> [What needs to be done] In the article about Klein's remarks on Portman, which organization does Rabbi Jill Jacobs direct?

> [Source document]
================
I asked him how he knew she was awarded the prize because she was “beautiful.” Portman is an A-lister who makes no bones about her Israeli identity: She was born there, has acted in at least two and directed one movie set in Israel, in Hebrew. Alan Dershowitz tapped her as a research assistant when she was a Harvard undergrad for a book about Israel. She arguably has stronger claims to one of the prize foundation’s criteria — “engagement and dedication to the Jewish community and/or the State of Israel” — than previous recipients like Michael Douglas and Anish Kapoor.

Klein swore to me he was not aware of Portman’s adaptation in 2016, as a director and star, of the famed Israeli novelist Amos Oz’s “A Tale of Love and Darkness.”

“How am I supposed to know everything?” he asked.

I also asked the ZOA chief if remarking on a man’s looks would be appropriate, just because he is an actor. Richard Gere, for instance, has been sharply critical of Israel; no one would deny that he got into the business decades ago in part because of his classic good looks. The same could go for any number of male entertainment figures who are Israel critics.

Klein, again, said he did not know about Gere. And he wanted to make sure I knew that at least four of his executives at ZOA are women.

“To call me a misogynist is totally absurd,” he said. “Susan B. Tuchman,” who directs the ZOA’s Center for Law and Justice, “works for me, and she is a very attractive woman and she’s smart.”

After considering the idea for a while, Klein also allowed that he would not be offended had someone made similar remarks about Madoff, such as, he said, “It’s a shame that Bernie Madoff since he’s a Jew would give credence and legitimacy to the false absurd notion that all Jews care about is money.”

Klein’s reassurances are unlikely to persuade his fiercest critics.

Rabbi Jill Jacobs, who directs T’ruah, a rabbinic human rights group usually on the opposite side of ZOA on Israel, said his remarks were typical of a dynamic within Israel and the pro-Israel community to deny women agency when it comes to pronouncing on security issues.

“There is a misogyny that enters the Israel conversation and a shutting down of women that women can’t be smart enough and knowing enough to talk about certain issues like security,” she said.

I reminded her what Klein had said about the female executives at ZOA.

“I can’t comment on what it’s like to work for him in his office,” Jacobs said. “But if I had a superior running around making comments about women’s appearances, it would not make me feel like it was a safe working environment.”
================
> [Supplied data]
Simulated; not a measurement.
{"formula": "SrPb2USe6", "space_group": "R3", "property": "Bader charges", "method": {"name": "r²SCAN+rVV10, with Bader's analysis of the density", "program": "our DFT code", "known_error": "In our tests on over 100 crystals, our DFT code's and VASP's mean charges of an element differed by 0.01 e in the median, and by about 0.3 e at most, in perchlorates, where our DFT code's match a calculation with all the electrons."}, "notes": ["A Bader charge is not an oxidation state: in a salt it's usually smaller, and in an alloy it also counts how the atoms share the space.", "Our own script averages the atoms' charges, and gives any maximum of the density on a bond between two like atoms of a non-metal or metalloid to those atoms.", "The values leave out spin–orbit coupling.", "The remaining notes are on the crystal's structure and ground state.", "Without spin–orbit coupling, the gap in r²SCAN+rVV10 of a compound of Pb, Bi or Po can be far wider than the real one, as it is in PbTe and Bi₂Te₃.", "With spin–orbit coupling a gap in r²SCAN+rVV10 is usually too narrow, so it needn't be nearer the real one than the gap without."], "structure": {"cell": {"a": 7.49, "c": 19.357}, "sites": [["Sr", "3a", 0, 0, 0], ["Pb", "3a", 0, 0, 0.1992], ["Pb", "3a", 0, 0, 0.7105], ["U", "3a", 0, 0, 0.5096], ["Se", "9b", -0.0002, 0.716, 0.5964], ["Se", "9b", 0.0549, 0.3491, 0.1008]], "relaxed_in": "r²SCAN+rVV10", "starting_structure": "a calculated one from the Alexandria database"}, "values": {"mean_charges_e": {"Sr": 1.52, "Pb": 1.0, "U": 2.01, "Se": -0.92}, "mean_basin_volumes_Å3": {"Sr": 19.8, "Pb": 26.8, "U": 19.0, "Se": 36.7}}, "ground_state": {"method": "r²SCAN+rVV10", "program": "our DFT code", "energy_above_hull_meV_per_atom": 131, "magnetic_order": "none"}, "run_times": {"this_property": ["Our DFT code, r²SCAN+rVV10 single point with Bader charges (10 atoms, 5×5×5 k-mesh): 63 s on 4 vCPUs (Intel Xeon)."]}}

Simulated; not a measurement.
{"formula": "Mg3In4Sn", "space_group": "C2/m", "property": "Mössbauer parameters", "of": {"nucleus": "119Sn"}, "method": {"name": "r²SCAN", "program": "dft", "known_error": "In our tests its isomer shifts missed 27 measured ones by 0.12 mm/s on average, and its splittings were typically a quarter off, and too large for tin(II)."}, "notes": ["The parameters are for atoms at rest. Velocities are for the γ ray of 23.87 keV. The splitting has the sign of eQVzz, for the excited level's tabulated quadrupole moment Q of −132 mb (Stone, IAEA, INDC(NDS)-0833, 2021).", "The isomer shift is against CaSnO₃ or SnO₂, from the density at the nucleus by a straight line that is fitted to the measured shifts of 27 sites. How well it ranks similar crystals hasn't been tested.", "Spin–orbit coupling is left out, which can move the gradients at and beside In and Sn. In our tests it moved some heavy elements' by next to nothing, and Bi's in Bi₂Se₃ by over half.", "Where the asymmetry is near 1, the signs and Vzz's axis say little."], "structure": {"cell": {"a": 25.968, "b": 3.227, "c": 4.861, "beta": 98.39}, "sites": [["Mg", "2a", 0, 0, 0], ["Mg", "4i", 0.2128, 0, 0.2265], ["In", "4i", 0.3296, 0, 0.3054], ["In", "4i", 0.3996, 0, 0.8586], ["Sn", "2d", 0, 0.5, 0.5]], "relaxed_in": "r²SCAN", "starting_structure": "a calculated one from the Alexandria database"}, "values": {"sites": {"Sn": {"isomer_shift_mm_per_s": 2.49, "quadrupole_splitting_mm_per_s": 1.68, "Vzz_1e21_V_per_m2": -18.3, "asymmetry": 0.84, "Vzz_axis": "at 34° to its shortest bond (to Mg)"}}}, "ground_state": {"method": "r²SCAN", "program": "dft", "energy_above_hull_meV_per_atom": 112, "magnetic_order": "none"}, "notes_on_the_results": {"notes": ["By Löwdin's projections, Sn's valence shell holds 1.67 s and 2.95 p electrons, of which the p orbital along the axis of Vzz holds 1.22 electrons, and the two across it 0.86 each on average. These counts move charge from anions to cations, so they compare only between sites with like neighbours, and to about 0.03 electron. In our tests such counts followed large changes of a gradient, but not always those of about 10%. In a few test crystals an s electron was worth about +3.6 mm/s of shift, and a p electron −0.4.", "The remaining notes are on the crystal's structure and ground state.", "Another structure of this formula, one from Alexandria in space group C2/m too but with its atoms arranged differently, lies 49 meV per atom below the crystal."]}, "run_times": {"this_property": ["r²SCAN single point with electric field gradients, 2 runs (8 atoms): 28 s (1,120 k-points) and 54 s (2,250 k-points) on 16 vCPUs (Intel Xeon).", "r²SCAN single point (8 atoms, 450 k-points): 12 s on 16 vCPUs (Intel Xeon).", "Together these used 25 vCPU-minutes."]}}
================
> [Written answer] She directs T’ruah, a rabbinic human rights group.